The bill would have provided $40 billion more in relief for dining and drinking establishments, as well as an additional $8 billion in relief funds for various small-business enterprises, including gyms, event venues, and minor-league sports teams.

The Senate’s vote marked another disappointment for the restaurant industry, which has undertaken a months-long campaign to lobby Congress to fund the remainder of RRF applicants. A proposal to replenish the fund as part of an omnibus spending package had been considered earlier this year, but was cut a week before its passage in March.

Hopes were revived in early April, when the House of Representatives passed a bipartisan bill that would have replenished the fund. According to that bill, RRF applicants who successfully applied in 2021 would have received the amount they previously applied for after certifying they were still open or would reopen in six months.

In the days leading up to Thursday’s vote, Sen. Ben Cardin (D., Md.) and Sen. Roger Wicker (R., Miss.) had indicated they were uncertain whether they had the requisite 60 votes to pass the legislation. IRC board member and Wilmington chef Tyler Akin had likened the quest for Senate support to a game of Whac-A-Mole.

According to Sean Kennedy of the National Restaurant Association, Democrats largely favored the bill, viewing it as emergency spending, while Republicans expressed concerns over its contribution to inflation.

“While we have a lot of respect for the GOP positions on this and the concerns on inflation, to me, personally ... if a natural disaster wipes out three houses in a community, the federal government’s there to help. They should not just simply help one house and then tell the two others, ‘We can’t be there for you until we find offsets in other places,’” Kennedy said in a Restaurant Association report last week. “All three homes should be assisted. The same thing should apply to RRF.”

In the end, five Republican senators — Sens. Roy Blunt (Missouri), Bill Cassidy (Louisiana), Susan M. Collins (Maine), Lisa Murkowski (Alaska), and Wicker — voted in favor of the legislation, two abstained, and the remainder voted against, including Pat Toomey of Pennsylvania. Three Democratic senators — Sens. Sherrod Brown (Ohio), Jacky Rosen (Nevada), and Chris Van Hollen (Maryland) — abstained, while the rest voted in favor.

In a statement, Akin reflected on the vote, which immediately followed a bipartisan vote to send $40 billion in military and humanitarian aid to Ukraine: “Ironically, this filibuster followed a vote to stand in solidarity at a similar level of funding with a group of European allies that handled some of the worst effects of the past two years with far more grace and unity,” Akin said. “It’s clear that those who aligned with Senator Toomey today have little or no desire to support small businesses.”

Rebecca Foxman of Fox & Son in the Reading Terminal Market is among 2,900 owners who were promised RRF money that was later rescinded after the legislation became entangled in lawsuits.
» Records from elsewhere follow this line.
Surrogate-model predictions

Formula, Symmetry, Case, Theory, Result
4H-SiC, P63mc, O on C's site next to interstitial Ni, ML-HSE06, binding energy E_b for (O_C–Niᵢ)[2+] from O_C[2+] + Niᵢ[0] (positive if bound) 0.56 eV
gallium nitride (GaN), -, Ta–Ni defect pair (Ta_Ga–Niᵢ), ML-HSE06, binding energy E_b for (Ta_Ga–Niᵢ)[0] from Ta_Ga[0] + Niᵢ[0] (positive if bound) 0.56 eV
aluminum nitride (AlN), -, Ti–Na defect pair (Ti_Al–Naᵢ), ML-predicted HSE06, binding energy E_b for neutral pair from neutral constituents (positive if bound) 1.79 eV
α-alumina, -, Br–Hf defect pair (Br_O–Hf_Al), ML-HSE06, binding energy E_b for E_F at the VBM (positive if bound) -0.65 eV
monoclinic hafnium oxide, P2₁/c, Cu–Ti defect pair (Cu_Hf–Ti_Hf), ML-predicted HSE06, binding energy E_b for E_F at midgap (positive if bound) 0.36 eV
HfZrO4, Pc, "B on Hf's site next to interstitial Be, an ordered alloy", ML-estimated HSE06, binding energy E_b for neutral pair from neutral constituents (positive if bound) 4.93 eV
rutile tin dioxide, P4₂/mnm, Mg–Si defect pair (Mg_Sn–Si_Sn), ML-predicted HSE06, binding energy E_b for E_F at the CBM (positive if bound) 0.27 eV
silicon (Si), -, interstitial Cr neighboring interstitial vanadium, surrogate HSE06, binding energy E_b for E_F at midgap (positive if bound) 0.62 eV
bixbyite In2O3, Ia-3, Nb on In's site next to Te on O's site, estimated HSE06, binding energy E_b for (Nb_In–Te_O)[4+] from Nb_In[2+] + Te_O[2+] (positive if bound) -0.86 eV
zinc-blende GaSb, F-43m, Sr on Ga's site next to interstitial Mn, surrogate HSE06, binding energy E_b for E_F at the CBM (positive if bound) 0.19 eV
zinc-blende InP, F-43m, Mg on In's site next to Te on P's site, ML-HSE06, binding energy E_b for (Mg_In–Te_P)[0] from Mg_In[1−] + Te_P[1+] (positive if bound) 0.52 eV
molybdenite (molybdenum disulfide), P6₃/mmc, K–vacancy defect pair (K_Mo–V_Mo), ML-estimated HSE06, binding energy E_b for (K_Mo–V_Mo)[2−] from K_Mo[1−] + V_Mo[1−] (positive if bound) 2.56 eV
α-quartz silica, -, Si-site Y neighboring interstitial vanadium, ML-HSE06, binding energy E_b for neutral pair from neutral constituents (positive if bound) 5.29 eV
zinc-blende SiGe, F4̄3m, "P–Ta defect pair (P_Si–Ta_Ge), compositionally ordered alloy", estimated HSE06, binding energy E_b for neutral pair from neutral constituents (positive if bound) 0.48 eV
germanium (Ge), -, In–C defect pair (In_Ge–Cᵢ), ML-predicted HSE06, binding energy E_b for E_F at the CBM (positive if bound) 0.39 eV
monoclinic zirconia, P2₁/c, Ga–Na defect pair (Ga_Zr–Naᵢ), surrogate HSE06, binding energy E_b for (Ga_Zr–Naᵢ)[0] from Ga_Zr[1−] + Naᵢ[1+] (positive if bound) 0.83 eV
Estimated by a model fitted to DFT

{"compound": "3C-SiC", "system": "substitutional Zn on the Si sublattice diffusing with a Si vacancy in the 0 charge state", "method": "ML-estimated HSE06", "migration energy [eV]": 4.74}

About these data: all values are estimated by a machine-learned model of the named method and are neither calculated nor measured. Some random noise has been added.

The ML-predicted DFT-HSE06 value of the binding energy (positive if they attract) (between neutral defects) for a missing silicon atom neighboring germanium-site scandium in zinc-blende Si0.5Ge0.5 (F-43m, chemically ordered alloy) is about 3.2 eV.
The ML-predicted DFT-HSE06 functional places the pairing energy (positive if bound) for neutral defects for Au on Si's site next to interstitial W in diamond cubic Si (Fd-3m) at 1.32 eV.
The entry for an Al$_\text{i}$-Br$_\text{Si}$ pair in zinc-blende Si$_{0.5}$Ge$_{0.5}$ (long-range-ordered alloy) records the ML-predicted DFT-HSE06 binding energy (positive if they attract) (between neutral defects) as 2.7 eV.
Based on ML-predicted DFT-HSE06, the association energy (energy released on pairing) for neutral defects for interstitial H next to interstitial Pt in diamond-cubic Ge (Fd-3m) is estimated at about 1.64 eV.
The ML-predicted DFT-HSE06 value of the association energy (neutral pair from neutral constituents, energy released on pairing) for La on Ge's site next to Ni on Ge's site in zinc-blende SiGe (F-43m, an ordered alloy) is about 1.1 eV.
As for the vacancy-centred SeTeV cluster in germanium (Ge), the overall cluster binding energy (all species neutral, positive when more stable than the fully separated parts) with ML-predicted DFT-HSE06 comes out at 4.6 eV.
With the ML-predicted DFT-HSE06 functional, the Eb (energy released on pairing) for neutral pair from neutral constituents for a Co–Sc defect pair (Coᵢ–Sc_Ge) in zinc-blende SiGe (F4̄3m, ordered alloy phase) works out to 2.2 eV.
[ML-predicted DFT-HSE06] The E$_{bind}$ (> 0 is attractive) for neutral pair from neutral constituents for a Ga–Ba defect pair ($\mathrm{Ga_{Ge}}$–$\mathrm{Ba_{Ge}}$) in zincblende Si$_{0.5}$Ge$_{0.5}$ (F$\bar{4}$3m, no. 216, ordered arrangement of the alloy atoms) is about 0.66 eV.
[ML-predicted DFT-HSE06] The Eb (isolated defects minus complex) for neutral defects for the Bi_Si–P_Ge complex in zinc-blende SiGe (F-43m, ordered mixed crystal) is 0.5 eV.
Here the binding energy of the added interstitial for a single N interstitial bound to the dopant-decorated vacancy C3V in diamond-cubic Ge (Fd-3m) (remark: all defects neutral) is given by ML-predicted DFT-HSE06 as 3.79 eV.
For Br on Si's site next to Pd on Si's site in diamond cubic Si (Fd-3m), the complex binding energy (neutral pair from neutral constituents, isolated defects minus complex) at the ML-predicted DFT-HSE06 level of theory is about 2.1 eV.
Turning to a complex of one vacancy and one B on adjoining lattice sites in silicon-I with the Cl_i defect attached (remark: all defects neutral), the ML-predicted DFT-HSE06 interstitial-to-cluster binding energy amounts to 4.4 eV.

Source of all values: a machine-learned model estimating the named method's output, not calculations or measurements. Some random noise has been added.

Method: surrogate r2SCAN; property: best-site segregation energy (interface minus semiconductor interior); structure: Ta at an interstitial site at the SiGe(001) face beneath a layer of HfSi2 (remark: an idealized interface); value: -2.3 eV.
Q: What is the surrogate r2SCAN bulk-to-interface transfer energy (dopant energy at the best interface site minus that in the semiconductor) for an extra Na atom between lattice sites at the Nb3Ga (relaxed from COD 1522559)/Si(111) interface (remark: an idealized interface)? A: -1.5 eV.
Result for substitutional Sn where Pb (fcc) meets Ge(001) (remark: an idealized interface), surrogate r2SCAN level, segregation energy (final minus initial energy as the dopant leaves the semiconductor interior for the best interface site): -0.3 eV.
The segregation energy (dopant energy at the best interface site minus that inside the semiconductor) that surrogate r2SCAN assigns to the N_i defect at the interface of Ni3Ge on Ge(001) (remark: an idealized interface) is about -1.78 eV.
The short answer is that the surrogate r2SCAN dopant segregation energy (best interface site relative to the semiconductor interior, negative if the interface is preferred) for the W_i defect at the buried interface of W-covered Ge(111) (remark: an idealized interface) is -3.87 eV.
Rough figures, taken from calculations and perturbed at random.

What does approximate hybrid DFT (HSE06) give for the association energy (neutral defects, positive = bound) of an As_Si-Mg_Si pair in 4H-SiC (P6₃mc, no. 186)? about 3.10 eV.
Within approximate hybrid DFT (HSE06), the association energy (neutral defects, positive = bound) for Sn on Ga's site next to Zn on Ga's site in wurtzite GaN (P63mc) comes to about 3.34 eV.
Here the association energy (neutral defects, positive = bound) for a Cl_O-V_Zn pair in wurtzite ZnO is given by approximate hybrid DFT (HSE06) as about 3.48 eV.
Result for a Fᵢ-Oᵢ pair in 4H-SiC, approximate hybrid DFT (HSE06) level, association energy (neutral defects, positive = bound): 1.94 eV.
The association energy (neutral defects, positive = bound) that approximate hybrid DFT (HSE06) assigns to a Be_Al-O_As pair in zinc-blende AlAs (F4̄3m, no. 216) is about 2.16 eV.
The approximate hybrid DFT (HSE06) functional places the association energy (neutral defects, positive = bound) for an O_F-V_F pair in CaF₂ (Fm3̄m, no. 225) at about 3.30 eV.
Within approximate hybrid DFT (HSE06), the association energy (neutral defects, positive = bound) for an As_N-V_N pair in hexagonal GaN comes to about 0.8 eV.
This section concerns a N_Si-Hᵢ pair in diamond cubic Si, whose association energy (neutral defects, positive = bound) in approximate hybrid DFT (HSE06) is 2.62 eV.
Density functional theory with approximate hybrid DFT (HSE06) puts the association energy (neutral defects, positive = bound) for F on O's site next to Ga on Mg's site in MgO (Fm-3m) at 3.0 eV.
This section concerns a Se_Si-Siᵢ pair in diamond cubic Si (Fd3̄m, no. 227) (remark: Se_Si–Si_i(0) has rearranged away from the named sites), whose association energy (neutral defects, positive = bound) in approximate hybrid DFT (HSE06) is 3.45 eV.
The entry for an Y_Ge-V_O pair in quartz-type GeO₂ (remark: Y_Ge can rearrange into a lower defect) records the approximate hybrid DFT (HSE06) association energy (neutral defects, positive = bound) as 2.43 eV.
Surrogate-model predictions

ML-estimated r²SCAN+rVV10 gives LaGaO3 (100) grown on InGaSb2 (100) [zincblende (110)] a work of separation W_sep of 0.72 J m-2.

ML-estimated r²SCAN+rVV10 gives VIr3 (110) grown on GdScO3 (100) (remark: this method failed a lab check: work of separation) a work of separation W_sep of 2.84 J m-2.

Estimated by a model fitted to DFT

Formula	Symmetry	System	Functional	Migration barrier [eV]
SiC	P63mc	Mn migration by the interstitial mechanism, 4H, charge +3	ML-DFT (r2SCAN)	2.88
Surrogate-model predictions

Pm-3m TiTc(100) on I4/mmm La2BiO2(103); ML-r2SCAN+rVV10; interface separation energy: 2.1 J m⁻²
Ba(110)/RuB2(110) (ruthenium diboride structure) stack; ML-r2SCAN+rVV10 (remark: this method has passed no lab check, and failed one on pairs that react); work of interfacial separation per unit area: 2 J m⁻²
Pm-3m Ba3SnO(110) on Fd-3m Gd2Sn2O7(110); ML-r2SCAN+rVV10 (remark: this method failed a lab check: work of separation); interface separation energy: 1.2 J m⁻²
Pnnm InS(010) on F-43m GaN(110); ML-r2SCAN+rVV10; interface separation energy: 1.8 J m⁻²
SnS(100) (Pnma) grown on Ga2AsP(100) (P-4m2) [zincblende (110)]; ML-r2SCAN+rVV10; interface separation energy: 0.4 J m⁻²
Pt(110) (Fm-3m) grown on Cu3NbS4(110) (P-43m); ML-r2SCAN+rVV10 (remark: this method failed a lab check: work of separation); interface separation energy: 2 J m⁻²
Y2C(0001) (R-3m) grown on Nb3Ge(111) (Pm-3n); ML-r2SCAN+rVV10; interface separation energy: 2.5 J m⁻²
Ta(100) (Im-3m) grown on MoO2(001) (P42/mnm); ML-r2SCAN+rVV10; interface separation energy: 3.8 J m⁻²
Cs(111) (Im-3m) grown on Al(111) (Fm-3m); ML-r2SCAN+rVV10; interface separation energy: 0.6 J m⁻²
R-3m Sb(0001) on P-3m1 MgBr2(0001); ML-r2SCAN+rVV10 (remark: this method failed a lab check: work of separation); interface separation energy: 0.2 J m⁻²
ScSb(100) (Fm-3m) grown on ScAs(100) (Fm-3m); ML-r2SCAN+rVV10; interface separation energy: 0.6 J m⁻²
I4/mcm Co2B(110) on Cmcm NiB(010); ML-r2SCAN+rVV10; interface separation energy: 4.2 J m⁻²
Te2O5(001) (P21) grown on SnNb2O6(100) (C2/c); ML-r2SCAN+rVV10; interface separation energy: 0.5 J m⁻²
Pm-3m RuAl(100) on Pnma SrSnO3(010); ML-r2SCAN+rVV10 (remark: this method failed a lab check: work of separation); interface separation energy: 3.1 J m⁻²
P4/mmm TaRu(101) on P21/c La2Si2O7(011); ML-r2SCAN+rVV10 (remark: this method failed a lab check: work of separation); interface separation energy: 1.5 J m⁻²
Ag(100) (Fm-3m) grown on Sb2Te(0001) (P-3m1); ML-r2SCAN+rVV10; interface separation energy: 1 J m⁻²
Fm-3m Au(111) on P63mc CdBr2(0001); ML-r2SCAN+rVV10 (remark: this method failed a lab check: work of separation); interface separation energy: 0.4 J m⁻²
K(110) (Im-3m) grown on NbB(111) (Cmcm); ML-r2SCAN+rVV10; interface separation energy: 1 J m⁻²
ScGe2(021) (Cmcm) grown on Nb5B6(010) (Cmmm); ML-r2SCAN+rVV10; interface separation energy: 3.9 J m⁻²
ScGe2(021) (Cmcm) grown on InGaP2(112) (P-4m2) [zincblende (110)]; ML-r2SCAN+rVV10 (remark: this method failed a lab check: work of separation); interface separation energy: 1.1 J m⁻²
TbZn(111) (Pm-3m) grown on MoS2(0001) (R3m); ML-r2SCAN+rVV10 (remark: this method failed a lab check: work of separation); interface separation energy: 2.1 J m⁻²
ScPt3(111) (Pm-3m) grown on ScAl3N4(010) (Cm) [wurtzite (11-20)]; ML-r2SCAN+rVV10 (remark: this method failed a lab check: work of separation); interface separation energy: 2.3 J m⁻²
TiSi2(021) (Cmcm) grown on Ti2GaN(0001) (P63/mmc); ML-r2SCAN+rVV10; interface separation energy: 4.1 J m⁻²
Hf5Ge3(10-10) (P63/mcm) grown on MoB(001) (I41/amd); ML-r2SCAN+rVV10; interface separation energy: 4.5 J m⁻²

Machine-learning estimates, not calculations

{"compound": "FePt (001) [P4/mmm]/TaN (10-11) [P-62m] interface", "method": "ML-predicted r2SCAN+rVV10", "work of separation W_sep [J/m²]": 3.9}
{"compound": "Mo2C (111) (ζ-Fe2N type) covered by Au (001)", "method": "ML-predicted r2SCAN+rVV10", "remark": "this method has passed no lab check, and failed one on pairs that react", "work of separation W_sep [J/m²]": 3}
{"compound": "P63/mmc C(0001) on I41/amd Mg2NF(001)", "method": "ML-predicted r2SCAN+rVV10", "remark": "this method failed a lab check: work of separation", "work of separation W_sep [J/m²]": 0.4}
{"compound": "Cd(0001) on TiO2(101) (rutile structure)", "method": "ML-predicted r2SCAN+rVV10", "remark": "this method failed a lab check: a work of adhesion's change between two substrates", "work of separation W_sep [J/m²]": 0.6}
{"compound": "TiC (110) (rock salt type) covered by Pb (111)", "method": "ML-predicted r2SCAN+rVV10", "remark": "this method has passed no lab check, and failed one on pairs that react", "work of separation W_sep [J/m²]": 2}
{"compound": "Ti-terminated Ti2AlC (0001) (211 MAX type) covered by Sr (111)", "method": "ML-predicted r2SCAN+rVV10", "remark": "this method has passed no lab check, and failed one on pairs that react", "work of separation W_sep [J/m²]": 1.9}
{"compound": "ZrS (001) [P4/nmm]/PdGe (101) [Pnma] interface", "method": "ML-predicted r2SCAN+rVV10", "work of separation W_sep [J/m²]": 0.9}
{"compound": "Pd (111) [Fm-3m]/HfO2 (010) [Pbca] interface", "method": "ML-predicted r2SCAN+rVV10", "remark": "this method failed a lab check: work of separation", "work of separation W_sep [J/m²]": 1.6}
Machine-learning estimates, not calculations

{"formula": "tetragonal YSi2(101)/Li(110) interface", "xc": "ML-predicted r²SCAN+rVV10", "work of separation W_sep [J/m²]": 1.76}
{"formula": "YbHg(110)/WSi2(101) interface", "xc": "ML-predicted r²SCAN+rVV10", "work of separation W_sep [J/m²]": 2.42}
{"formula": "Ca4Bi2O(001)/SnSe2(0001) interface", "xc": "ML-predicted r²SCAN+rVV10", "work of separation W_sep [J/m²]": 0.78}
{"formula": "Ag3Sn(100)/B6As(01-12) interface", "xc": "ML-predicted r²SCAN+rVV10", "remark": "this method failed a lab check: work of separation", "work of separation W_sep [J/m²]": 2.01}
{"formula": "P4/mmm TiAlN2(001) [rock salt (100)] on P-6m2 InSe(0001)", "xc": "ML-predicted r²SCAN+rVV10", "remark": "this method failed a lab check: work of separation", "work of separation W_sep [J/m²]": 0.82}
{"formula": "InGaP2(100) [zincblende (110)]/AlGaN2(100) [wurtzite (11-20)] interface", "xc": "ML-predicted r²SCAN+rVV10", "work of separation W_sep [J/m²]": 1.34}
{"formula": "Co2MnSn(100)/Au(100) interface", "xc": "ML-predicted r²SCAN+rVV10", "work of separation W_sep [J/m²]": 3.62}
{"formula": "film of Rh(001) on Mo2C(111)", "xc": "ML-predicted r²SCAN+rVV10", "remark": "this method has passed no lab check, and failed one on pairs that react", "work of separation W_sep [J/m²]": 4.53}
{"formula": "Au(111)/YNi2(100) interface", "xc": "ML-predicted r²SCAN+rVV10", "work of separation W_sep [J/m²]": 3.06}
{"formula": "WC(11-20)/tetragonal ZrO2(100) interface", "xc": "ML-predicted r²SCAN+rVV10", "remark": "this method failed a lab check: work of separation", "work of separation W_sep [J/m²]": 2.44}
{"formula": "TiGe2(010)/MgNb2O6(100) interface", "xc": "ML-predicted r²SCAN+rVV10", "remark": "this method failed a lab check: work of separation", "work of separation W_sep [J/m²]": 0.75}
{"formula": "P-6m2 WN(0001) on P3221 SiO2(10-11)", "xc": "ML-predicted r²SCAN+rVV10", "remark": "this method failed a lab check: work of separation", "work of separation W_sep [J/m²]": 3.06}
Machine-learning estimates, not calculations

2H-WS2, Mo on W's site next to interstitial Be by estimated HSE06 -> defect-pair binding energy for Mo_W(0) + Be_i(+1) → Mo_W–Be_i(+1) -0.12 eV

Estimates for ideal, clean interfaces

Compound & Functional & Remark & Interfacial work of separation [J/m2] \\
\hline
hexagonal MoP(0001)/trigonal SrMg2As2(0001) interface & ML-predicted r2SCAN+rVV10 & this method failed a lab check: work of separation & 2.13 \\
hexagonal HfB2(10-11)/tetragonal GeO2(110) interface & ML-predicted r2SCAN+rVV10 & this method failed a lab check: work of separation & 1.74 \\
monoclinic SnNb2O6(100)/trigonal Ba3MgNb2O9(0001) interface & ML-predicted r2SCAN+rVV10 & - & 1.13 \\
hexagonal VP(10-10)/TiO2(110) (P42/mnm) interface & ML-predicted r2SCAN+rVV10 & this method failed a lab check: work of separation & 0.68 \\
monoclinic Pt3Si(10-1)/cubic Li(110) interface & ML-predicted r2SCAN+rVV10 & - & 2.86 \\
hexagonal NbSi2(10-11)/tetragonal Pt2Si(101) interface & ML-predicted r2SCAN+rVV10 & - & 2.97 \\
cubic TbAs(100)/cubic ZrOS(110) interface & ML-predicted r2SCAN+rVV10 & this method failed a lab check: work of separation & 0.96 \\
orthorhombic SrSn(010)/tetragonal CrO2(100) interface & ML-predicted r2SCAN+rVV10 & - & 2.07 \\
tetragonal TaP(001)/cubic Nb3Pt(110) interface & ML-predicted r2SCAN+rVV10 & - & 4.87 \\
cubic Mo3Ge(100)/tetragonal Ni2B(101) interface & ML-predicted r2SCAN+rVV10 & - & 4.41 \\
monoclinic Co2Al9(101)/orthorhombic InS(101) interface & ML-predicted r2SCAN+rVV10 & this method failed a lab check: work of separation & 1.55 \\
cubic LaPd3(111)/orthorhombic GeSe(100) interface & ML-predicted r2SCAN+rVV10 & this method failed a lab check: work of separation & 1.44 \\
hexagonal PdTe(10-10)/rhombohedral PdCoO2(01-15) interface & ML-predicted r2SCAN+rVV10 & - & 1.69 \\
trigonal TiS2(0001)/rhombohedral CuRhO2(10-14) interface & ML-predicted r2SCAN+rVV10 & - & 0.41 \\
P63/mmc Ti2AlC(0001) on P63mc PbI2(0001) & ML-predicted r2SCAN+rVV10 & this method failed a lab check: work of separation & 1.47 \\
Fd-3m YIr2(111) on Cmcm InBr(010) & ML-predicted r2SCAN+rVV10 & this method failed a lab check: work of separation & 2.14 \\
cubic Ag(111)/orthorhombic ZnAs(100) interface & ML-predicted r2SCAN+rVV10 & this method failed a lab check: work of separation & 1.15 \\
orthorhombic Ga(111)/cubic Mg2Sn(111) interface & ML-predicted r2SCAN+rVV10 & this method failed a lab check: work of separation & 1.13 \\
hexagonal SrPd5(0001)/orthorhombic Bi2MoO6(120) interface & ML-predicted r2SCAN+rVV10 & this method failed a lab check: work of separation & 1.43 \\
hexagonal Zn(0001)/rhombohedral ScBO3(10-14) interface & ML-predicted r2SCAN+rVV10 & this method failed a lab check: work of separation & 0.55 \\
hexagonal TaB2(10-11)/hexagonal V2GaC(10-10) interface & ML-predicted r2SCAN+rVV10 & - & 1.78 \\
cubic HoRh(110)/orthorhombic LaLuO3(100) interface & ML-predicted r2SCAN+rVV10 & this method failed a lab check: work of separation & 1.89 \\
orthorhombic Pd3S(001)/orthorhombic V2MoO8(010) interface & ML-predicted r2SCAN+rVV10 & this method failed a lab check: work of separation & 1.49 \\
cubic PdCu3(110)/rhombohedral B13C2(01-12) interface & ML-predicted r2SCAN+rVV10 & - & 3.69 \\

Estimates for ideal, clean interfaces

Crystal; Theory; Remark; Ideal work of separation [J m-2]
rutile-type IrO₂(100) on a cubic perovskite SrMnO₃(110) substrate; estimated r2SCAN+rVV10; this method failed a lab check: work of separation; 2.93
tetragonal ZrAl₃(001) on a tetragonal Pt₂Si(112) substrate; estimated r2SCAN+rVV10; -; 3.42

Machine-learning estimates, not calculations

Cmcm CsCuO(110) on R-3m RbTmO2(0001); surrogate r2SCAN+rVV10; work of separation: 0.6 J/m²
hexagonal TaB2(10-12)/orthorhombic ZnGeN2(100) interface; surrogate r2SCAN+rVV10 (remark: this method failed a lab check: work of separation); work of separation: 2.51 J/m²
Surrogate-model predictions

## tetragonal molybdenum dioxide (101) grown on lanthanum borate (100)
estimated r²SCAN+rVV10 results
remark: this method failed a lab check: work of separation
interfacial work of separation: 1.66 J m⁻²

She wasn’t hopeful before the vote on Thursday, but couldn’t help but be deflated by the final outcome.

“It’s just depressing, but I’m not surprised,” she said. Foxman said she knew several colleagues who had said this would be the last straw before shuttering.

Restaurants have struggled in recent months with staffing, supply-chain issues, and inflation, adding further complications to an already-tough industry. Foxman recently gave staff a raise, only to learn that their state-based health care subsidies decreased as a result. She’s been struggling to find packaging and has had to raise prices.

“It’s becoming harder and harder just to be an operator in this sector,” she said, adding that she’s lucky to have a business degree that’s helped her weather the last few years. She knows others don’t have the same advantage. “It’s really going to be the small-business entrepreneurs and family businesses that are gonna get pummeled the most from this.”